Building heights go up but residents could be forced out of Sydney CBD: Tom Forrest

Building heights go up but residents could be forced out of Sydney CBD: Tom Forrest
Staff reporterDecember 7, 2020

EXPERT OBSERVER

The Urban Taskforce welcomes the move to increase height limits in the city of Sydney. Sydney Tower has set the cap since 1981, and it is high time that was removed.

The new cap established by Clover Moore and Rob Stokes of 330m in the CBD is sensible. But the additional height appears to be biased towards commercial development. The Urban Taskforce calls on both State and Local Governments to continue to support mixed use development and keep Sydney alive, 24 hours a day.

This announcement effectively reverses the “Living Sydney” philosophy, established by Hon Frank Sartor and Hon Lucy Turnbull, which kick-started the Sydney CBD after years of inactivity prior to the Sydney Olympics. As Lord Mayor, Clover Moore herself became a champion of the live-work-play “24-hour city”. A mix of retail, commercial and residential building uses is critical to this.

This new plan includes in the fine print a concerning shift away from residential development in the CBD of Sydney, and it is not consistent with what the City of Sydney proposed to the Government in its plans.

After the IPC and the Department of Planning’s failure to support jobs and investment with its decision in the Ritz Carlton Hotel proposal in Pyrmont, this could be another blow to the growth of Sydney.

It was anti resident rules that turned the Sydney CBD into a ghost town, pocked with empty holes in the ground and half-built buildings like World Square in the 1990s.

The Government has just reversed its last effort to kill the Sydney night-time economy through its licensing law restrictions – and now the Planning Minister appears to be trying to return sections of the CBD to an empty wind tunnel without people after dark.

Residents in the city enliven the city. The live-work-play 24-hour city thrives where there is mixed use.

The activation of Sydney’s CBD south of Market Street is there because of the Living Sydney vision which included mixed-use high-rise development. North of Market Street, the city is still dead after dark, except for the Rocks area where there is activation through high rise residential accommodation.

This plan has been sitting with the Department of Planning for over two and a half years. The City of Sydney has been begging to have this plan finalised for over 18 months. Industry had all but given up.

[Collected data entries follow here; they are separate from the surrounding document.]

Calculations on ordered Hg$_{0.25}$Mg$_{0.75}$Te (space group Amm2, no. 38) (+2% uniaxial strain along [001], other dimensions held) with DFT-PBEsol (remark: without LO-TO splitting) yield a highest Γ-point phonon frequency of 271 1/cm.

With PET-OMAD-S (machine-learned potential), we obtain for C2 La1 N1 Y2 (space group P$\bar{3}$m1, no. 164) (+2% biaxial strain in the (0001) plane, other dimensions held) an energy difference ΔE with respect to the unstrained lattice of 11.88 meV per atom and an average in-plane stress (σ$_{xx}$ + σ$_{yy}$)/2 (tensile > 0) of 5.480 GPa.

Calculations on Tl3In5S4 (space group P3m1) with DFT (LDA) yield a mean density of states in a window of roughly ±0.4 eV centred on E$_{F}$ of 0.232 states/eV per atom.

With DFT-PBEsol, we obtain for Ga1 V1 (space group Cmcm, no. 63) a min. optical phonon freq. at Γ (imag. as negative) of 39.58 1/cm.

Computed values

Al3BN2P2 in P-4m2, +1.6% isotropic strain within the (001) plane | r²SCAN (remark: without LO-TO splitting) | top optical phonon: 713 cm⁻¹
LiRhTe2 in R-3m | HSE06 | lowest optical phonon at the zone centre (negative if imaginary): 74.30 cm⁻¹
Rb6OTe2 in Fm-3m | r2SCAN+D3(BJ)-ATM | mean electron mass: 0.32 electron masses
SeS2 in P1 | SCAN+rVV10 | calculated band gap: 1.77 eV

Calculations on a neutral missing Ta atom (v_{Ta}) in TiTaNb₂N₄ (space group P3m1, no. 156) (calculated in a cell of 32 atoms) with r²SCAN yield a mean outward relaxation of the nearest neighbours around the defect of 0.089 Å and a maximum atomic displacement in the host lattice of 0.215 Å. With GGA-PBEsol, we obtain for a neutral missing S atom (v_{S}) (site 2 of 3) in 6H-zinc sulphide (calculated in a cell of 36 atoms) a mean outward relaxation of the nearest neighbours around the defect of -0.271 Å and a maximum atomic displacement in the host lattice of 0.537 Å. With GGA-PBE, we obtain for a neutral missing P atom (v_{P}) (site 6 of 6) in InGa₃Al₂P₆ (space group P1, no. 1) (calculated in a cell of 24 atoms) a mean outward relaxation of the nearest neighbours around the defect of -0.070 Å and a maximum atomic displacement in the host lattice of 0.229 Å. Calculations on a neutral missing O atom (v_{O}) (site 2 of 2) in hollandite-type KIr₄O₈ (space group I4/m, no. 87) (calculated in a cell of 26 atoms) with GGA-PBE yield a mean outward relaxation of the nearest neighbours around the defect of -0.118 Å and a maximum atomic displacement in the host lattice of 0.184 Å.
DFT results

According to r2SCAN+D3(BJ), monoclinic TiHf₂TaSe₈ in No. 12 has a DOS within ~0.4 eV of EF of 0.335 states/eV per atom.
According to PBEsol, orthorhombic Ti₃AuC in No. 63 has a DOS within ~0.4 eV of EF of 0.772 states/eV per atom.
At the AM05 level, mitrofanovite Pt3Te4 in R-3m shows a DOS within ~0.4 eV of EF of 0.343 states/eV per atom.
According to PBEsol, trigonal BaOsBiO₆ in No. 149 has a DOS within ~0.4 eV of EF of 0.403 states/eV per atom, a spin polarization P close to the Fermi level of 37.68 % and a maximum site-projected spin moment of 0.513 μ_B.
At the HSE06 level, a vanadium dopant on a tantalum site (site 4 of 5) in orthorhombic Ta₇Mo in No. 47 (1-in-28 replacement) shows a DOS within ~0.4 eV of EF of 0.909 states/eV per atom.
At the rSCAN level, a neutral Al vacancy (11-fold site) in ScFeAl5 in P4/mmm (28-atom cell) (remark: doubtful: the average over energy may be far from the value at the Fermi level itself, and can even change the other way) shows a DOS within ~0.4 eV of EF of 0.456 states/eV per atom.
According to r2SCAN, tetragonal RuPtCuAl₆ in No. 99 has a DOS within ~0.4 eV of EF of 0.371 states/eV per atom.
At the TM level, Nb5SiAs2 in I4/mcm shows a DOS within ~0.4 eV of EF of 0.546 states/eV per atom.
At the HSE06 level, Nb2RuIr9 in P4/mmm shows a DOS within ~0.4 eV of EF of 0.508 states/eV per atom.
According to r2SCAN, Ga substituting for Sn in Ni3Sn in P63/mmc (1 in 6) has a DOS within ~0.4 eV of EF of 0.852 states/eV per atom.
At the r2SCAN level, tetragonal Y₂PdPtGa₄Al₈ in No. 139 shows a DOS within ~0.4 eV of EF of 0.214 states/eV per atom and an excess enthalpy over a mechanical mixture of P4/mmm YPdGa₂Al₄ and P4/mmm YPtGa₂Al₄ of 1.265 meV per atom.
According to MS-B86bl, neutral interstitial hydrogen (Hᵢ) in cubic Ba₂TiNbO₆ in No. 225 (30-atom supercell) has a DOS within ~0.4 eV of EF of 0.252 states/eV per atom.
At the r2SCAN level, Ge substituting for Ga in Hf5Ga in Cmmm (1 in 6) shows a DOS within ~0.4 eV of EF of 0.948 states/eV per atom.
According to vdW-DF-cx, a chlorine dopant on a sulfur site (Cl_S) (site 2 of 2) in rhombohedral BaHf₄S₈ in No. 166 (1-in-16 replacement) has a DOS within ~0.4 eV of EF of 0.364 states/eV per atom.
According to PBEsol, orthorhombic RuWO₅ in No. 51 has a DOS within ~0.4 eV of EF of 0.259 states/eV per atom.
According to HSE06, a neutral magnesium monovacancy (V_Mg) (12-fold site) in hexagonal BaMg₂ in No. 194 (36-atom supercell) has a DOS within ~0.4 eV of EF of 0.687 states/eV per atom.
According to HSE06, a tantalum dopant on a scandium site (Ta_Sc) (next to 2 In, 2 Mg and 8 Sc) in tetragonal MgSc₆In in No. 123 (1-in-24 replacement) has a DOS within ~0.4 eV of EF of 0.983 states/eV per atom.
At the r2SCAN+SOC level, neutral interstitial carbon (Cᵢ) in trigonal TaTi₂C₂Si in No. 164 (48-atom supercell) shows a DOS within ~0.4 eV of EF of 0.266 states/eV per atom.
According to r2SCAN, P substituting for V (site 2 of 3) in Ba5V5O14 in P-3m1 (1 in 5) has a DOS within ~0.4 eV of EF of 0.153 states/eV per atom, a spin polarization P close to the Fermi level of 79.15 %, a total magnetic moment per cell of 5 μ_B and a maximum site-projected spin moment of 1.877 μ_B.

The proposed heights have not changed from those proposed by the City of Sydney – in fact, they have used the very same map. The only thing that has changed since the City submitted its City of Sydney draft Central Sydney Planning Strategy the Department over 36 months ago, is that the Minister for Planning has removed the need for design excellence for these taller buildings, and taken a deliberate move to favour CBD office accommodation over CBD residential development.

The Urban Taskforce strongly asserts that quality building design and quality architecture are critical to the city’s development.